COS 149-2
A solution to the problem of separation in site-occupancy models

Friday, August 14, 2015: 8:20 AM
343, Baltimore Convention Center
Ian D. Buller, Environmental Health Sciences, Emory University, Atlanta, GA
Howard H. Chang, Biostatistics and Bioinformatics, Emory Univeristy, Atlanta, GA
Uriel D. Kitron, Environmental Sciences, Emory University, Atlanta, GA
Fernando Abad-Franch, Centro de Pesquisa René Rachou-Fiocruz, Belo Horizonte, Brazil

Site-occupancy models (SOMs) use repeated-survey data to disentangle probabilities of species detection and occurrence so that ‘true’ site occupancy, as well as covariate effects on occurrence and detection probabilities, can be estimated. One common problem of standard SOMs is that maximum-likelihood estimation (MLE) fails to converge if a key covariate predicts detection/non-detection data perfectly or near-perfectly; when such ‘separation’ occurs, the maximum-likelihood estimate for that covariate does not exist, precluding further inference. A penalized score equation within the likelihood function is often used to overcome this problem in ordinary logistic regression, but we lack an established statistical protocol for MLE-based SOMs. Here, we illustrate how a penalized likelihood can be integrated into a single-species SOM in the R package ‘unmarked’ to improve inferences about covariate effects on occurrence and detection probabilities. To explore whether a ‘penalized SOM’ can estimate unbiased probabilities, we simulated true occupancy with (i) highly aggregated site-covariate characteristics then imposing imperfect detection to simulate observed incidences, and with (ii) highly aggregated detection-covariate characteristics to simulate detected incidences. We then compared occupancy and detection probability estimates derived from (i) a standard single-species SOM and (ii) a penalized SOM.

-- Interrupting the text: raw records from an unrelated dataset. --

DFT results

We ran rev-vdW-DF2 on GeSi3O8 (P2/m) (-3.6% uniaxial strain along [100]) and found that its strain energy is 9.741 meV/atom and its uniaxial stress (+ tensile, − compressive) is -10.22 GPa. We ran GFN1-xTB (tight binding) on ordered AlP₀.₅As₀.₅ (R3̄m, No. 166) ((0001) in-plane biaxial strain of +2%) and found that its strain energy is 5.534 meV/atom and its half-trace of the in-plane stress tensor (compression negative) is 2.607 GPa. When CsK₂ (P6₃/mmc, No. 194) ((0001) in-plane biaxial strain of -3%) is calculated with LDA (remark: doubtful), the strain energy is 5.202 meV/atom. We ran LDA on SbI₃ (P6₃, No. 173) ([112̄0] axis strained uniaxially by -3.6%) (remark: doubtful) and found that its strain energy is 4.608 meV/atom and its uniaxial stress (+ tensile, − compressive) is -1.077 GPa. We ran AM05+U on ordered Zr₀.₅Ti₀.₅O₂ (Cmmm, No. 65) ([100]–[010] shear strain: +1.5%) and found that its strain energy is 0.343 meV/atom and its shear component of the stress tensor is 0.632 GPa. When YSc₂AlN₄ (I4/mmm, No. 139) ([001] axis strained uniaxially by -2.4%) is calculated with PET-MAD-S 1.6 (machine-learned potential), the strain energy is 9.129 meV/atom and the uniaxial stress (+ tensile, − compressive) is -10.82 GPa. We ran PET-OMat-S+D3(BJ) (machine-learned potential) on Ga₅AlN₆ (P3m1, No. 156) ((0001) in-plane biaxial strain of -1.5%) and found that its strain energy is 6.953 meV/atom and its half-trace of the in-plane stress tensor (compression negative) is -6.782 GPa. When Al₂S₃ (R3̄c, No. 167) ((0001) in-plane biaxial strain of -3%) is calculated with PBE, the strain energy is 22.16 meV/atom and the half-trace of the in-plane stress tensor (compression negative) is -6.975 GPa. We ran PBEsol on ordered Cd₀.₅Zn₀.₅O (P4̄m2, No. 115) (ε = +1.5% along [100], all other strain components zero) and found that its strain energy is 1.467 meV/atom and its uniaxial stress (+ tensile, − compressive) is 2.510 GPa. We ran GFN1-xTB (tight binding) on HfTi3O8 (P-4m2) (+2.25% shear strain between [110] and [001]) (remark: doubtful: the cells may differ in a second way, such as a distortion that only some of them made, so their differences needn't come from the stated change) and found that its strain energy is -6.819 meV/atom. We ran PET-OMat-S (machine-learned potential) on wolframite-type NiWO₄ ([001] axis strained uniaxially by -1.2%) and found that its strain energy is 1.118 meV/atom and its uniaxial stress (+ tensile, − compressive) is -2.666 GPa. When β-SiC ((001) in-plane biaxial strain of +0.5%) is calculated with Tersoff (force field), the strain energy is 0.765 meV/atom and the half-trace of the in-plane stress tensor (compression negative) is 2.414 GPa. When AuSn₈Sb (C222, No. 21) ((001) in-plane biaxial strain of +1.5%) is calculated with PET-OMAD-S (machine-learned potential), the strain energy is 2.004 meV/atom and the half-trace of the in-plane stress tensor (compression negative) is 0.761 GPa. We ran CHGNet 0.3.0 (machine-learned potential) on ScGa₂AlO₆ (R3, No. 146) ((0001) in-plane biaxial strain of -1%) and found that its strain energy is 2.375 meV/atom and its half-trace of the in-plane stress tensor (compression negative) is -3.860 GPa. When WMo₅N₆ (C2/m, No. 12) ([010] axis strained uniaxially by -2%) is calculated with PET-OMAD-S (machine-learned potential), the strain energy is 5.298 meV/atom and the uniaxial stress (+ tensile, − compressive) is -8.935 GPa. When RuIrGeSi (P4mm, No. 99) ((001) in-plane biaxial strain of +1%) is calculated with SevenNet-l3i5 (machine-learned potential), the strain energy is 2.061 meV/atom and the half-trace of the in-plane stress tensor (compression negative) is 2.356 GPa.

N2 adsorbate on Mo(321); r²SCAN+rVV10//rev-vdW-DF2 (remark: the same calculation in rev-vdW-DF2 missed its lab check on binding energies); harmonic free energy of adsorption at 10 Pa (200 °C) -0.83 eV; harmonic free energy of adsorption at 10 Pa (300 °C) -0.58 eV; harmonic free energy of adsorption at 10 Pa (400 °C) -0.32 eV
SiF3I adsorbed on Si-terminated tetragonal MoSi2(112); r²SCAN+rVV10//rev-vdW-DF2 (remark: the same calculation in rev-vdW-DF2 missed its lab check on binding energies); harmonic free energy of adsorption at 10 Pa (200 °C) 0.82 eV; harmonic free energy of adsorption at 10 Pa (300 °C) 1.06 eV; harmonic free energy of adsorption at 10 Pa (400 °C) 1.30 eV
RuO3/RuAl(100) (Al-terminated); optB88-vdW//rev-vdW-DF2 (remark: the same calculation in rev-vdW-DF2 missed its lab check on binding energies); harmonic free energy of adsorption at 10 Pa (200 °C) -5.32 eV; harmonic free energy of adsorption at 10 Pa (300 °C) -5.02 eV; harmonic free energy of adsorption at 10 Pa (400 °C) -4.73 eV
c-C(CHCH3)CHCHCHCH/Ru(10-11); RPBE//rev-vdW-DF2 (remark: the same calculation in rev-vdW-DF2 missed its lab check on binding energies); harmonic free energy of adsorption at 10 Pa (200 °C) -0.51 eV; harmonic free energy of adsorption at 10 Pa (300 °C) -0.21 eV; harmonic free energy of adsorption at 10 Pa (400 °C) 0.10 eV
surface-bound CH3CCH on silicon-terminated C54-TiSi2(111); r²SCAN+rVV10//rev-vdW-DF2 (remark: the same calculation in rev-vdW-DF2 missed its lab check on binding energies); harmonic free energy of adsorption at 10 Pa (200 °C) -1.13 eV; harmonic free energy of adsorption at 10 Pa (300 °C) -0.86 eV; harmonic free energy of adsorption at 10 Pa (400 °C) -0.59 eV
HCl on the Al/Co-terminated (110) surface of CoAl; rev-vdW-DF2 (remark: this method missed its lab check on binding energies); harmonic free energy of adsorption at 10 Pa (200 °C) 0.69 eV; harmonic free energy of adsorption at 10 Pa (300 °C) 0.88 eV; harmonic free energy of adsorption at 10 Pa (400 °C) 1.07 eV
cyclopentadienyl complex [AlCp(CH3CH(CH2)CH3)2] on the (Al,Ir)-terminated IrAl(110) facet; optB88-vdW//rev-vdW-DF2 (remark: the same calculation in rev-vdW-DF2 missed its lab check on binding energies); harmonic free energy of adsorption at 10 Pa (200 °C) -1.31 eV; harmonic free energy of adsorption at 10 Pa (300 °C) -0.96 eV; harmonic free energy of adsorption at 10 Pa (400 °C) -0.60 eV
SiF2 adsorbate on W(110); rev-vdW-DF2 (remark: this method missed its lab check on binding energies); harmonic free energy of adsorption at 10 Pa (200 °C) -1.20 eV; harmonic free energy of adsorption at 10 Pa (300 °C) -0.95 eV; harmonic free energy of adsorption at 10 Pa (400 °C) -0.70 eV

A penalized SOM substantially improved our ability to estimate occupancy and detection probabilities and reduced variation around the estimates under high covariate separation. Models that included separated covariates and other important environmental covariates successfully converged using a penalized SOM and arrived at more accurate occupancy probabilities and improved detection probabilities than a standard SOM. The utility of penalized likelihood was sensitive to the extent of covariate separation (complete or quasi-complete), and the size of the study (number of sites and number of observations per site). The penalized-likelihood site-occupancy model performed well with both categorical and continuous covariates. Our results demonstrate the importance of considering the distribution of observed covariates when including them in site-occupancy models, and illustrate the inappropriateness of reporting estimates derived from traditional methods when there are data separation issues. While penalized likelihood was integrated into the simplest SOM, we see potential to incorporate this correction into more complex models, from dynamic occupancy and abundance to species distribution and niche models. Overall, our study shows that using an occupancy model with penalized likelihood can improve inference about key covariates affecting site-occupancy.